Islamabad: Pakistan has successfully met all the prerequisites set by the International Monetary Fund (IMF), eliminating any obstacles to the approval of the next loan installment under its bailout arrangement. The IMF Executive Board is scheduled to convene in the first week of May to review and potentially approve approximately $1.2 billion under the Extended Fund Facility (EFF), following a staff-level agreement on Pakistan’s third economic review.
Officials from the finance ministry confirmed that Pakistan has complied with all IMF conditions and provided necessary assurances regarding the rollover of loans from allied countries, thereby clearing the path for the disbursement. In addition to the EFF tranche, Pakistan is also anticipated to receive around $210 million through the IMF’s Resilience and Sustainability Facility (RSF) program.
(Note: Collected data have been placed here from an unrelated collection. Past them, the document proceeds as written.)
Estimates, from a fitted model

# ML-estimated c-axis lattice constant [nm]; ML-estimated characteristic Debye temperature [K]; ML-estimated thermal conductivity λ [W/(m K)]
R$\bar{3}$ AsMgSe$_3$ is 2.059 210 2.05
R$\bar{3}$ Yb$_{0.25}$Er$_{0.75}$Cl$_3$ is 1.648 180 1.27
I4/mmm H$_2$LiS$_2$SmSr is 1.285 350 1.78
I4$_1$/acd AsNdS$_4$ is 1.216 260 1.55
R$\bar{3}$ In$_4$O$_{12}$Pb$_3$ is 1.107 340 3.54
P6/mmm Rh10ScNd is 0.618 340 24.0
R$\bar{3}$m KGd$_{0.98}$Tb$_{0.02}$Te$_2$ is 2.608 180 1.50
I4/mmm GdNi$_2$PTe$_2$ is 1.054 230 5.2
I4/mmm Al$_4$CoGe$_2$Yb$_2$ is 1.251 330 15.6
P4/nmm AgClEuSb is 1.102 170 2.19
R-3m CsScTe2 is 2.669 180 1.20
I4/mmm Ta$_{0.98}$Sc$_{0.02}$Al$_3$ is 0.973 530 11.5
P4/nmm CuI$_2$Tb is 1.197 150 3.48
I4/mmm Al$_3$CoGe is 0.916 440 15.7
I4/mmm Co$_2$GeP$_2$ is 0.898 490 10.8
R-3c HW2P3O12 is 1.367 400 4.76
P4/nmm BaFeAsF is 0.939 290 2.84
P$\bar{3}$c1 Ca$_3$Cu$_2$O$_{20}$P$_6$Si$_2$Ti is 1.140 490 2.34
P6/mmm PYZn is 0.783 400 13.4
P$\bar{6}$2m AlNdTl is 0.586 230 9.8
P4/nmm BaMgTeF is 1.108 230 2.02
R32 Be2TlFeO3F2 is 1.572 350 3.47
P4/nmm PPd$_3$Zr is 0.4921 250 6.1
R-3m Rb2SrCr2O8 is 1.700 290 1.61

Notably, the IMF has been kept informed about the targeted subsidies on petroleum products, with consultations conducted prior to passing on the impact of rising global oil prices to consumers. The targeted subsidy scheme will be funded through the current fiscal year’s budget, while an emergency reserve of Rs300 billion remains available to address any challenging circumstances.
Meanwhile, discussions continue with Saudi Arabia and the United Arab Emirates to extend the tenure of deposits, with expectations that the UAE will soon confirm its support. Presently, Pakistan holds deposits of $5 billion from Saudi Arabia, $4 billion from China, and $3 billion from the UAE at the State Bank of Pakistan.
It is important to note that $2 billion from the UAE is scheduled for repayment this month, with an additional $1 billion due in July. However, officials expressed confidence that these repayments will be managed promptly without complications.